Doing some study for the ham test, I read a question asking about a certain “national calling frequency”.
What is a “calling frequency”?
What is meant by “calling” in this instance?
A calling frequency is a common channel known to all - this is the channel that anyone can jump onto and say Hi! Or a specific person you know may be monitoring this channel, you can call out to them.
Should you wish to hold a longer conversation, you would use this channel to agree upon which channel you will be switching to.

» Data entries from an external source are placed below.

# Machine-learning estimates for possibly hypothetical materials

We ran ML-DD-RSH-CAM on N vacancy in NaBNH5 (Pbca) (remark: further charges may be stable) and found that its transition level above valence band (+1/0) is 4.83 eV.

When oxygen-site fluorine (FO) in Ca$_{2}$FeGaO$_{5}$ (Ima2) is calculated with ML-r2SCAN with HSE06 band edges (remark: further charges may be stable), the transition level above valence band (+1/0) is 2.90 eV.

We ran ML-r2SCAN+rVV10 with HSE06 band edges on aluminum-site silicon (SiAl) in AgCdAlTe$_{3}$ (Cm) (remark: further charges may be stable) and found that its transition level above valence band (+1/0) is 0.80 eV.

We ran ML-r2SCAN+rVV10 with HSE06 band edges on Te on As's site in K3As (Fm-3m) (remark: further charges may be stable) and found that its transition level above valence band (+1/0) is 1.35 eV.

When interstitial O in La3O3N (R-3m) is calculated with ML-r2SCAN with HSE06 band edges (remark: further charges may be stable), the transition level above valence band (+1/0) is 0.47 eV.

When an arsenic interstitial (As$_\text{i}$) in PuZn$_{3}$As$_{3}$ (R-3) is calculated with ML-HSE06 (remark: further charges may be stable), the transition level above valence band (+1/0) is 0.27 eV.

We ran ML-r2SCAN with HSE06 band edges on O vacancy in Mg2O(CN2) (Pccn) (remark: further charges may be stable) and found that its transition level above valence band (+1/0) is 2.44 eV.

We ran ML-HSE06 on a sulfur-site vacancy (VS) in Cu$_{2}$GeSeS$_{2}$ (Cmc2$_{1}$) (remark: further charges may be stable) and found that its transition level above valence band (+1/0) is 0.02 eV.

When an oxygen-site vacancy (VO) in praseodymium orthotantalate (C2/c) is calculated with ML-r2SCAN with HSE06 band edges (remark: further charges may be stable; 4f levels left out), the transition level above valence band (+1/0) is 3.82 eV.

We ran ML-DD-RSH-CAM on phosphorus-site carbon (CP) in silicon diphosphide (Pbam) (remark: further charges may be stable) and found that its transition level above valence band (+1/0) is 0.04 eV.

When a hydrogen interstitial (H$_\text{i}$) in lithium niobite (R3m) is calculated with ML-HSE06 (remark: further charges may be stable), the transition level above valence band (+1/0) is 1.73 eV.

When interstitial H in Ag2P3 (C2/m) is calculated with ML-r2SCAN with HSE06 band edges (remark: further charges may be stable), the transition level above valence band (+1/0) is 0.94 eV.

We ran ML-r2SCAN on nitrogen-site sulfur (SN) in boron nitride (P6$_{3}$/mmc) (remark: further charges may be stable) and found that its transition level above valence band (+1/0) is 4.03 eV.

We ran ML-DD-RSH-CAM on silver-site carbon (CAg) in AgGaTeSe (I2$_{1}$2$_{1}$2$_{1}$) (remark: further charges may be stable) and found that its transition level above valence band (+1/0) is 0.87 eV.

We ran ML-DD-RSH-CAM on Sr on Ra's site in RaCa2O3 (Immm) (remark: further charges may be stable) and found that its transition level above valence band (+1/0) is 0.99 eV.

When a gadolinium interstitial (Gd$_\text{i}$) in M'-gadolinium tantalate is calculated with ML-r2SCAN with HSE06 band edges (remark: further charges may be stable), the transition level above valence band (+1/0) is 4.73 eV.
Compound	Functional	Remark	Work of separation [J/m²]
bilayer BiS2	ML-r²SCAN+rVV10	this method failed a lab check	0.374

Estimates, from a fitted model

# ML-estimated electron affinity EA [eV]; ML-estimated highest phonon frequency [cm-1]; ML-estimated Debye temperature [kelvins]
ClH₆NSnO₃ (Pm3̄m) = 3.02, 3257, 324
InP0.96Sb0.04 = 4.56, 322, 296
SrCdSiSe4 = 3.36, 429, 212
RbYb₂Br₇ = 3.70, 196, 126
Ca₃.₈₂Ho₀.₁₈P₃ = 2.28, 335, 368
C2O3 = 2.84, 2215, 275
S₀.₉Se₀.₁ = 3.68, 493, 179
Li₄IC₂O₂N₃ = 1.70, 2203, 292
Ne₀.₉₈Rb₀.₀₂ = -1.36, 1073, 94.6
CsK2As = 0.90, 126, 157
NaTl₂Br₃ = 2.37, 117, 125
ZnCr₄O₇ = 3.58, 681, 592
Sn0.1Zr0.9Se2 = 5.08, 261, 214
CsCa₀.₉₈Tm₀.₀₂Br₂.₃₅I₀.₆₅ = 1.22, 209, 140
Se3Rh2 = 4.83, 276, 302
Li₀.₅Ga₀.₅Zn₀.₅₅Ge₁.₄₅N₃ = 3.47, 838, 593
Sm₂Tl₈S₇ = 3.30, 247, 144
Sr₃P₂ (strontium phosphide) = 2.21, 237, 264
Ba₂ZnCd₃Te₆ = 3.23, 176, 165
SrSiAl₂Se₆ = 3.04, 489, 239
SnNa₅CBr₃N₂ = 2.14, 1308, 209
SrAg₂SnS₄ = 4.27, 352, 196
Zn3P1.9As0.1 = 3.60, 358, 337
Zn₁.₅₄Sn₀.₄₆N₂ = 4.25, 694, 464
ScH12C6Se2I3 = 3.09, 3011, 177
CH6NSnF3 = 2.39, 2962, 251
K₃LiC₄O₄N₄ = 0.73, 2133, 278
CaCu₂GeTe₄ = 4.42, 242, 199
BaCs₂GeSe₄ = 2.39, 279, 141
Hg3O7 = 4.63, 963, 169
NaSb0.03Au0.97Cl4 = 5.24, 376, 132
Estimates, from a fitted model

Columns: ML-estimated band gap [eV]; ML-estimated ε_0; ML-estimated melting temperature T_m [K]; ML-estimated thermal conductivity λ [W/(m K)]; ML-estimated Debye temperature [K]
EuIr3.6Pt0.4In2Ge4, 0.29, 30, 1573, 2.51, 270
Rb6Ca3AlP2Sb3, 1.3, 12, 1116, 0.72, 180
Rb2CuI2Br2, 1.5, 6.5, 641, 0.59, 110
monoclinic La0.4Nd1.6CoIrO6 (P21/c), 0.32, 18, 1766, 2.43, 350
yttrium gallium oxide (Y6Ga4O15), 5.0, 12, 2203, 6.7, 500
LaCuS0.14Se0.86O, 2.8, 18, 1725, 2.05, 290
Al(IO3)3, 4.3, 10, 755, 1.58, 280
MnBr5O14, 2.5, 7.9, 480, 1.81, 240
lithium lutetium scandium fluoride (LiLu0.4Sc0.6F4), 9.6, 7.4, 1101, 3.99, 420
LiTa3(BiS3)4, 1.1, 65, 1258, 0.82, 210
ZnSi0.97Ge0.03As2, 1.8, 12, 1332, 11.9, 350
copper indium aluminum selenide (CuIn0.7Al0.3Se2), 1.3, 11, 1267, 2.44, 230
GaSeBrO3, 4.2, 7.5, 752, 1.66, 230
Mg3N1.96In0.04, 2.9, 10, 1963, 8.7, 710
GaAgGeTe4, 0.9, 14, 866, 1.06, 180
yttrium scandium silver selenide (Y0.95Sc0.05AgSe2), 1.8, 15, 1384, 0.75, 220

ML-r²SCAN+D4 gives Hg3Ta2S5 (P6_3/m) a bulk modulus of 26.5 GPa.

ML-r²SCAN+rVV10 predicts that SnZn5La2 (Cmcm) has a bulk modulus of 74 GPa.

ML-r²SCAN predicts that MoVN (P4/nmm) has a bulk modulus of 305 GPa.

ML-r²SCAN predicts that CaGaAcF6 (P312) has a bulk modulus of 51.3 GPa.

ML-r²SCAN gives EuZnPd (Pnma) a bulk modulus of 67 GPa.

ML-r²SCAN predicts that Sc4GaNi (I4_1/amd) has a bulk modulus of 79 GPa.

ML-r²SCAN predicts that Hf7PtBa4Sr4O24 (P-3m1) has a bulk modulus of 173 GPa.

ML-r²SCAN gives Pt3Ni12Co4Nb3Li2 (Cmmm) a bulk modulus of 197 GPa.

ML-r²SCAN gives Ti2Mg3KO7 (P-1) a bulk modulus of 112 GPa.

ML-r²SCAN predicts that La5Ge3 (P6_3/mcm) has a bulk modulus of 50.9 GPa.

ML-r²SCAN predicts that Pd5Sn10In21EuBa2 (Imm2) has a bulk modulus of 55 GPa.

ML-r²SCAN+U predicts that In2CoTeO8 (Cmmm) has a bulk modulus of 169 GPa.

Neural-network predictions

When intermetallic Ba8Cu2Ag (101) (space group P21) is calculated with ML-DFT-r2SCAN, the work function φ is 2.3 eV.
When the gadolinium indium fluoride GdInF4 (space group P3m1) is calculated with ML-DFT-r2SCAN, the predicted E_gap is 2.8 eV.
Surrogate-model predictions for possibly hypothetical materials (not first-principles results).

| Crystal | Symmetry | Functional | Result |
|---|---|---|---|
| AgAl2NaS4 | I-4, no. 82 | ML-HSE06+D3 | estimated minimum direct band gap 3.92 eV |
| F43Ta8Y | I4/mmm, no. 139 | ML-r²SCAN+rVV10 | energy offset between the first and second valence bands 0.000 eV |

According to an ML model of the study of adsorption in HSE06+D4 (starting from r2SCAN+rVV10's structures), a (1$\bar{1}$0)-oriented Ir$_{5}$Co$_{27}$Ga$_{9}$Hf$_{6}$ surface [P$\bar{1}$] has an energy of adsorption of sulfur from D4-corrected HSE06 of -2.91 eV.

According to ML-DFT-r2SCAN, Mo$_{2}$Fe$_{9}$V$_{3}$Al$_{10}$ [P4mm] has a formation energy of -0.21 eV per atom.

At the ML-r2SCAN+U level, the (101) surface of Ra2YbPuO6 [P1] (from the bulk band edges) shows an ionization energy of 3.81 eV.

According to ML-r2SCAN+rVV10, Mg2SnF6 [P-31m] has a bulk modulus B of 77 GPa.

At the ML-r2SCAN+rVV10 with HSE06 band edges level, Ni(111) on MgO(001) (rock salt structure) shows a Schottky barrier Φ$_{n}$ of 3.54 eV.

At the ML-r2SCAN+rVV10 with HSE06 band edges level, a F atom occupying a S lattice site (FS) in Hf$_{2}$TeS$_{6}$ [C2/m] (Δμ at the growth limit of lowest defect ΔH$_{f}$) (remark: further charges may be stable) shows an energy of defect formation with the Fermi level at the gap centre of 0.75 eV.

At the ML-HSE06 + spin-orbit coupling level, InAs0.3125Sb0.6875/Hg0.6875Zn0.3125S0.0625Se0.5625Te0.375 on GaSb(001) (remark: this method failed a lab check) shows an E$_{v}$(InAs$_{0.3125}$Sb$_{0.6875}$) - E$_{v}$(Hg$_{0.6875}$Zn$_{0.3125}$S$_{0.0625}$Se$_{0.5625}$Te$_{0.375}$) of 0.64 eV.

According to ML-DFT-HSE06, Al$_{4}$BeSiB$_{6}$O$_{18}$ [P3] has a predicted energy gap of 8.23 eV.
{"formula": "B7Ga7Sb16Sc2(118) surface", "sg": "P-4m2", "xc": "ML-DFT-r2SCAN", "ionization potential [eV]": 4.68}
{"formula": "antimony(0001)/rhombohedral MoB2-structured molybdenum diboride (10−14) interface", "xc": "ML-r2SCAN+rVV10", "remark": "this method failed a lab check", "work of separation [J/m²]": 1.20}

Formula  Symmetry  System  Functional  Remark  Result
BeTa on amorphous HfO2 with 2 O/nm² between them  -  -  ML-DFT (r2SCAN)  a learned potential made the glass; this method failed a lab check  effective work function 3.8 eV
LiFeBO3(010) surface  P1  from the bulk band edges  ML-hybrid DFT (HSE06)  -  ionization potential 4.7 eV
Zr3TiC4(0001) surface  R-3m  -  ML-DFT (r2SCAN)  -  E_surf 3.2 J/m2
LiZn4P3  R-3m  neutral lithium-site vacancy, Li-rich conditions  ML-DFT (r2SCAN)  -  E_f 1.5 eV
ErPdAl  Pnma  -  ML-DFT (r2SCAN)  -  ρ(300 K) 30 μΩ-cm
Sb(0001) on Ca-ended CaZrO3(010) (orthorhombic perovskite structure)  -  -  ML-r2SCAN+rVV10 with HSE06 band edges  -  Schottky barrier to the conduction band 3.3 eV
In0.1875Al0.6875Ga0.125N/Ga0.125Al0.875N heterojunction, coherently strained to (0001)-oriented GaN  -  -  ML-HSE06 + SOC  this method failed a lab check  valence band offset (In0.1875Al0.6875Ga0.125N relative to Al0.875Ga0.125N) 0.2 eV
melt-quenched amorphous Si–Sb–Se (35 at.% Si, 2 at.% Sb and 63 at.% Se)  -  -  ML-hybrid DFT (HSE06)  a learned potential made the glass  estimated electronic band gap ignoring tail states 2.9 eV
Sc3Ta8Ti3N2  Cm  -  ML-DFT (r2SCAN)  -  shear modulus μ 57 GPa
CsTeMoAu(001) surface  Cm  -  ML-DFT (r2SCAN)  -  E_surf 0.2 J/m2
KSr2PuO6  P2_1/c  -  ML-DFT (r2SCAN)  -  effective mass (holes) 7 mₑ
Zr5Fe4Ni  P4/mmm  (203) surface  ML-DFT (r2SCAN)  -  E_surf 2.0 J/m2
Cd0.75Hg0.25Te/Mg0.0625Cd0.9375Te heterojunction, coherently strained to (001)-oriented Cd0.1875Mg0.8125Te  -  -  ML-HSE06 + SOC  this method failed a lab check  conduction band offset (Cd0.9375Mg0.0625Te relative to Hg0.25Cd0.75Te) 0.4 eV
Zn3NiSe4  I-42m  -  ML-hybrid DFT (HSE06)  -  estimated energy gap 1.5 eV
melt-quenched amorphous HfZrAlON (18.7 at.% Hf, 12.7 at.% Zr, 6 at.% Al, 43.8 at.% O and 18.8 at.% N)  -  -  ML-DFT (r2SCAN)  a learned potential made the glass  static dielectric constant 23
LiDyW2O8  P2/c  interstitial O  ML-r2SCAN with HSE06 band edges  further charges may be stable; 4f levels left out  E(+1/0) - E_VBM 1.5 eV
Hf3Co2In3  P-62m  -  ML-DFT (r2SCAN)  -  ωp 3.1 eV
SrMnWO6  P2_1/c  -  ML-r2SCAN+U  -  E_f -2.4 eV/atom
CsHg4Ga5Se6S6  P1  -  ML-DFT (r2SCAN)  -  B0 32 GPa
Co3Bi2Sb6(121) surface  Cmcm  -  ML-r2SCAN+rVV10  -  E_surf 0.8 J/m2
R-3m TlBiS2(01-12) on Pnma CaZrO3(010)  -  -  ML-r2SCAN+rVV10  this method failed a lab check  interfacial work of separation 1.0 J/m2
Ag3In/Si(110), with interfacial Zr  -  -  ML-DFT (r2SCAN)  -  interfacial energy 0.6 J/m2
Ga2SeS5(001) surface  P1  -  ML-r2SCAN+rVV10  -  E_surf 0.2 J/m2
β-AlGaO3/β-In0.5Al1.5O3 heterojunction, coherently strained to (−201)-oriented β-AlIn0.25Ga0.75O3  -  -  an ML model of a dielectric-dependent hybrid + SOC  this method failed a lab check  valence band offset (β-AlGaO3 relative to β-Al1.5In0.5O3) -0.2 eV
Zn2VN3  Cmc2_1  copper-on-zinc substitution  ML-hybrid DFT (HSE06)  further charges may be stable  E(+1/0) - E_VBM 0.3 eV
Ti2CCl2/1L-HfSe2 junction  -  -  ML-r2SCAN+rVV10 with HSE06 band edges  this method failed a lab check  Schottky barrier to the conduction band 0.2 eV
La4C7  P2_1/c  carbon-site vacancy, growth conditions giving the lowest defect formation energy  ML-r2SCAN with HSE06 band edges  further charges may be stable  formation energy ΔEf with the Fermi level at the center of the bandgap -0.2 eV
GaP0.875As0.125/In0.875Ga0.125As0.1875P0.8125 heterojunction, coherently strained to (001)-oriented InP  -  -  ML-HSE06 + SOC  this method failed a lab check  conduction band offset (In0.875Ga0.125As0.1875P0.8125 relative to GaAs0.125P0.875) -0.1 eV
C14H20Br2O2  P21/c  -  ML-r2SCAN+rVV10  -  effective mass (holes) 7 mₑ
AgRe/a-SiO2 interface  -  -  ML-DFT (r2SCAN)  a learned potential made the glass  rigid work of separation 0.3 J/m2
O11H10N2  P-1  -  ML-r2SCAN+rVV10  -  electron band mass 14 mₑ
amorphous Al34Cr33Si33 oxide  -  -  ML-DFT (r2SCAN)  a learned potential made the glass  static dielectric constant 6.8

Calling frequencies are defined for specific bands and most common for VHF and UHF and are mode specific (i.e. Weak signal, FM simplex, etc.). In fact, knowing calling frequencies such as 2-meter simplex calling frequency is a typical question on the Technician license test in the US.
Making contacts on VHF and UHF bands is often more difficult (simplex or also weak signal that is) due to various propagation factors and the size of the band. So, calling frequencies are well used. For example, on 2-meters, you can agree to meet someone on 146.52 (2 meter simplex FM calling frequency) and then when contact is made QSY to some other open frequency. It is not polite to tie up the calling frequency.
When I am mobile, the only VHF ops I do is hanging out on the 2-meter calling frequency. I almost never initiate a call but often reply when someone raises a general call or question about nearby restaurants, gas stations, rest stops, whatever. Most of my other mobile ops is HF mobile CW.